Networking Fundamentals
Core networking concepts for cloud infrastructure engineers — from OSI layers and TCP/IP internals to SDN, overlay networks, and real-world troubleshooting tools.
OSI Model — Cloud & DevOps Perspective
The OSI model provides a layered framework for understanding where issues occur. In cloud environments, most problems live at layers 3–7, but lower layers surface in on-prem/hybrid scenarios.
Layer 1 — Physical
Cloud relevance: Fiber optic links, transceiver types, cable specs for Direct Connect / Interconnect. Rarely visible in cloud but critical for colocation and dedicated connectivity.
What breaks here: Bad SFP modules, fiber bends, attenuation. Tools: Physical inspection, optical power meters, vendor NOC tickets.
Layer 2 — Data Link
Cloud relevance: MAC addressing, VLANs, 802.1Q tagging (used in Direct Connect VIFs, Interconnect VLAN attachments), ARP, spanning tree (STP).
What breaks here: ARP storms, duplicate MACs, VLAN misconfiguration. Tools: arp -n, arping, tcpdump, switch port analysis.
Layer 3 — Network
Cloud relevance: IP routing, CIDR blocks, route tables, security groups (IP-level), BGP, OSPF. The most critical layer for cloud networking — VPC route tables operate here.
What breaks here: Route table misconfigurations, missing routes, blackhole routes, MTU mismatches causing fragmentation. Tools: ping, traceroute, ip route, mtr.
Layer 4 — Transport
Cloud relevance: TCP/UDP port filtering (security groups, NACLs, firewall rules), connection tracking, TCP state management, health checks (TCP-based NLB). Load balancers operate at L4 (NLB) or L7 (ALB).
What breaks here: Port blocked by security group, TIME_WAIT exhaustion, SYN floods, asymmetric routing breaking stateful connections. Tools: netstat, ss, tcpdump, nmap.
Layer 5 — Session
Cloud relevance: TLS session establishment, session resumption (TLS tickets/session IDs), SSH sessions. Less distinctly modeled in modern stacks — often merged with L4/L6.
What breaks here: Session timeouts, TLS session cache mismatches. Tools: openssl s_client, application logs.
Layer 6 — Presentation
Cloud relevance: TLS encryption/decryption (SSL termination at ALB/GCP HTTPS LB), data encoding (JSON, Protobuf), compression (gzip, Brotli). SSL/TLS offloading happens at this layer.
What breaks here: Certificate errors, cipher mismatch, encoding bugs. Tools: openssl s_client -connect host:443, curl -v.
Layer 7 — Application
Cloud relevance: HTTP/HTTPS routing (ALB rules, GCP URL maps), DNS, gRPC, WebSocket, API Gateway. WAF rules (AWS WAF, Cloud Armor) inspect at this layer.
What breaks here: HTTP 4xx/5xx errors, incorrect Host headers, broken API routing, WAF false positives. Tools: curl -v, browser DevTools, application logs, WAF logs.

§ Task goal:
Using the Networking Fundamentals text, explain in one or two sentences why Layer 3 is described as "The most critical layer for cloud networking".

§ Extracted records:
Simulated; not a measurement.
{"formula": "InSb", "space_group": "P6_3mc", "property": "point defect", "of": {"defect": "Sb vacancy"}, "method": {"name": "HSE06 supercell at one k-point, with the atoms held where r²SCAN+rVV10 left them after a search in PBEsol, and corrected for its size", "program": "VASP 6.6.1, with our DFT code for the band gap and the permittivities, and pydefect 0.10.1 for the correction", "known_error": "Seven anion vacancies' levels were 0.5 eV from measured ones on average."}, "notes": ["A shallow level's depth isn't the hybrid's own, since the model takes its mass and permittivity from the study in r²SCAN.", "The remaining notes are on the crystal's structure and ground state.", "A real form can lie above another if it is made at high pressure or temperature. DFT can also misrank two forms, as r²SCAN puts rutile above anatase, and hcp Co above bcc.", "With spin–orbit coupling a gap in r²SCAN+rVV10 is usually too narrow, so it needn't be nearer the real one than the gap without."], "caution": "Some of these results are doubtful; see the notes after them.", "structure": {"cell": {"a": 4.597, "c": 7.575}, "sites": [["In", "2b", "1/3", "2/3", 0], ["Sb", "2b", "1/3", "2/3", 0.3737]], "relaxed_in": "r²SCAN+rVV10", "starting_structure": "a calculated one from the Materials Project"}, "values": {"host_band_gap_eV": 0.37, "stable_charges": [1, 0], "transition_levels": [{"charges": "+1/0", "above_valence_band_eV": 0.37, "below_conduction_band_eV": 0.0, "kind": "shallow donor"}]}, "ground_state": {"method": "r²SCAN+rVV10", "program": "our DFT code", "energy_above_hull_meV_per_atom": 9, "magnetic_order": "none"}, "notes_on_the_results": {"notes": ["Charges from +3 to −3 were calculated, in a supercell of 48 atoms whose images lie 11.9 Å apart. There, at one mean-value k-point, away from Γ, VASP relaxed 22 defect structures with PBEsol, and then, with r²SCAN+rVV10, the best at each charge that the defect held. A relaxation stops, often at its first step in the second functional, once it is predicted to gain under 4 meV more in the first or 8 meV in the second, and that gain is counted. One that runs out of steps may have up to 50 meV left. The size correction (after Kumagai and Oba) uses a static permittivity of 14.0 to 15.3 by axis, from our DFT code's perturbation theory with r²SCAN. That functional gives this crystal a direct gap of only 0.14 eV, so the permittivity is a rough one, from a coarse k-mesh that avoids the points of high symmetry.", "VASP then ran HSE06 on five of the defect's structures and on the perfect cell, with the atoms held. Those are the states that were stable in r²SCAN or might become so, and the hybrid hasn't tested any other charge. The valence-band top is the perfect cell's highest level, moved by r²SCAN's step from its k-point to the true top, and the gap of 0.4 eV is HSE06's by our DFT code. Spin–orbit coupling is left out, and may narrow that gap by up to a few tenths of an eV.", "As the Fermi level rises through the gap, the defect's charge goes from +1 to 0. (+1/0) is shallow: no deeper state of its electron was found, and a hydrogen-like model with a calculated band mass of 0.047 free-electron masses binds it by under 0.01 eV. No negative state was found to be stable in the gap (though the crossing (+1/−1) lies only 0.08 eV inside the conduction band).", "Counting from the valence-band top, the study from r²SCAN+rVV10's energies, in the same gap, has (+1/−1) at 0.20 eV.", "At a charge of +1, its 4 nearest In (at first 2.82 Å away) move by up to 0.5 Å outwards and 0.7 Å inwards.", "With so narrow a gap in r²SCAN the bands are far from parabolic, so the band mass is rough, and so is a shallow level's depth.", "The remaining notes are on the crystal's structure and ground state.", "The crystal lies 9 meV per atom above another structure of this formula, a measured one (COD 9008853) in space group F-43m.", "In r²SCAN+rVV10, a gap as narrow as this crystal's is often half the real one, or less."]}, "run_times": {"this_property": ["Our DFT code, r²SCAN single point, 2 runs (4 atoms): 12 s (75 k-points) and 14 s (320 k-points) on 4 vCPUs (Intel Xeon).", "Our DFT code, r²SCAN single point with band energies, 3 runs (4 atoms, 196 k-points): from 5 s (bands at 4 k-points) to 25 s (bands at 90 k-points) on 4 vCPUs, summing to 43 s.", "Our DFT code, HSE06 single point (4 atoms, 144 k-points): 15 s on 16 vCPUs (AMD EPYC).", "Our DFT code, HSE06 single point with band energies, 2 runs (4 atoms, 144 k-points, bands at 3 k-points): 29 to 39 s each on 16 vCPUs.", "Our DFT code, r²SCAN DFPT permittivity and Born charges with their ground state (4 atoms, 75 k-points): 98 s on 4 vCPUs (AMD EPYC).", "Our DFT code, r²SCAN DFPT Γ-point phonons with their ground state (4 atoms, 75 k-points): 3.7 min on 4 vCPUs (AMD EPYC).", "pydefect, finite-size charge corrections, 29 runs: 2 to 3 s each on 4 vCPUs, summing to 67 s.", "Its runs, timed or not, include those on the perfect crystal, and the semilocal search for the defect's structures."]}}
--
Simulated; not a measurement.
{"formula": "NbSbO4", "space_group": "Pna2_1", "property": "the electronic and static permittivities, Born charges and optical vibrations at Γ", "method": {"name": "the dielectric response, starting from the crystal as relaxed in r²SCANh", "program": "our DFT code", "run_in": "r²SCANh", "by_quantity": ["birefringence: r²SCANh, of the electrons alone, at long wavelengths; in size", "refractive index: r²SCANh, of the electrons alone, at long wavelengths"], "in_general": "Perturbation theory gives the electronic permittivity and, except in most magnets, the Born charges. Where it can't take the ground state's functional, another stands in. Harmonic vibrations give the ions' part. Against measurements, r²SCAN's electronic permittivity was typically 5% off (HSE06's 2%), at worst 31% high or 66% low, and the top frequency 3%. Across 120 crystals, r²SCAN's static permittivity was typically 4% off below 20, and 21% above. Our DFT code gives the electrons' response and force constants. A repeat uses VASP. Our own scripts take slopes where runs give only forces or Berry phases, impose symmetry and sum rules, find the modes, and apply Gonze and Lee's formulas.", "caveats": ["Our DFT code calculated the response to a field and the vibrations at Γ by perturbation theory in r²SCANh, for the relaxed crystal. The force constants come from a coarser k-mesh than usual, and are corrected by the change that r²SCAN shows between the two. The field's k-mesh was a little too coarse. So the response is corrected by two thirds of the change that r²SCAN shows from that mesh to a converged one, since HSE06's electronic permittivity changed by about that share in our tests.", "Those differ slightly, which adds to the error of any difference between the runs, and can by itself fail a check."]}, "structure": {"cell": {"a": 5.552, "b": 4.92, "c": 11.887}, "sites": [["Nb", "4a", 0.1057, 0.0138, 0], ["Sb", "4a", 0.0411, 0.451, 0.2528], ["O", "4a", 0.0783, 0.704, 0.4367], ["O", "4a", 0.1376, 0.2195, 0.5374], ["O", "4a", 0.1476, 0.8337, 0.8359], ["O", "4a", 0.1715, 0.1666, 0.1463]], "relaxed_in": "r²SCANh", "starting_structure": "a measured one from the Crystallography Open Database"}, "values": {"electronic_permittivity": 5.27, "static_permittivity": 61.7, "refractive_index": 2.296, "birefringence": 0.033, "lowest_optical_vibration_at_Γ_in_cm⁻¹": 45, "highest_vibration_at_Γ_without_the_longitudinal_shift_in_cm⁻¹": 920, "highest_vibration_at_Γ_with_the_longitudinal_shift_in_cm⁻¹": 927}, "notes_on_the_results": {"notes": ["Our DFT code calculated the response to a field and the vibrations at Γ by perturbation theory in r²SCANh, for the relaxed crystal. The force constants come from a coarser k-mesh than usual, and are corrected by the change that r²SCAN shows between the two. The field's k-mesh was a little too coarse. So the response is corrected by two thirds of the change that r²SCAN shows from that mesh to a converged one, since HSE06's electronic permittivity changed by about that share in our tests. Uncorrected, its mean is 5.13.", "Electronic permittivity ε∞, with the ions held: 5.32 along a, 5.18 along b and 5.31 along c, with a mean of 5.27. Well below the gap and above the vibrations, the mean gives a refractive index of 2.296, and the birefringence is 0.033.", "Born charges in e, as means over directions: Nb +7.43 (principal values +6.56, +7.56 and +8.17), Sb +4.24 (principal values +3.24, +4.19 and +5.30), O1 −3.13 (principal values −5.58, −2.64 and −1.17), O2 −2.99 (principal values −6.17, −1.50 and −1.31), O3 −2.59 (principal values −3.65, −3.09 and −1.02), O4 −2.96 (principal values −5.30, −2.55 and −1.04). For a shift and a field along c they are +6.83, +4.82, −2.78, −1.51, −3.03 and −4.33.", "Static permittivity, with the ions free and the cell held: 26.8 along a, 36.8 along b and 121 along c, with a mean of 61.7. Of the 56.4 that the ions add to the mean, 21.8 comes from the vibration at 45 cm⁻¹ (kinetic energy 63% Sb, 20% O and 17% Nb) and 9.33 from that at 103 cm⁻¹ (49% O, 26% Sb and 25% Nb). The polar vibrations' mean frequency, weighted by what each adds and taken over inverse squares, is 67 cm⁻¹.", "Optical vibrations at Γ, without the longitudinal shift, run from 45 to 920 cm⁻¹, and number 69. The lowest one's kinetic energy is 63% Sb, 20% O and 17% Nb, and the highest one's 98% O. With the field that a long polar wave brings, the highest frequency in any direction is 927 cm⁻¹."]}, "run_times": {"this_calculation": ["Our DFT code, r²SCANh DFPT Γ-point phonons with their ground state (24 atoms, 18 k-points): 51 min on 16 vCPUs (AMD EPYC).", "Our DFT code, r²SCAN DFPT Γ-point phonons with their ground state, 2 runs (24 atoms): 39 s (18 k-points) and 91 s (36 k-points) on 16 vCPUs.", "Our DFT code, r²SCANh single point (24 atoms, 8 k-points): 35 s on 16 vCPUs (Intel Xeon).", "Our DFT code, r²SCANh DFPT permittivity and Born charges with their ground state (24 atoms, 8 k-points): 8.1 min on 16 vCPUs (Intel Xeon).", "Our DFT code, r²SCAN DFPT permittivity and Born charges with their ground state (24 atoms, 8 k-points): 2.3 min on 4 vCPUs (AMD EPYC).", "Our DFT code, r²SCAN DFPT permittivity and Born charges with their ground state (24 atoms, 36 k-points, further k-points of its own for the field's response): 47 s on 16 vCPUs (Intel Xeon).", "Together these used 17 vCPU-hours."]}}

§ Your response:
Layer 3, the Network layer, is described this way because VPC route tables operate there.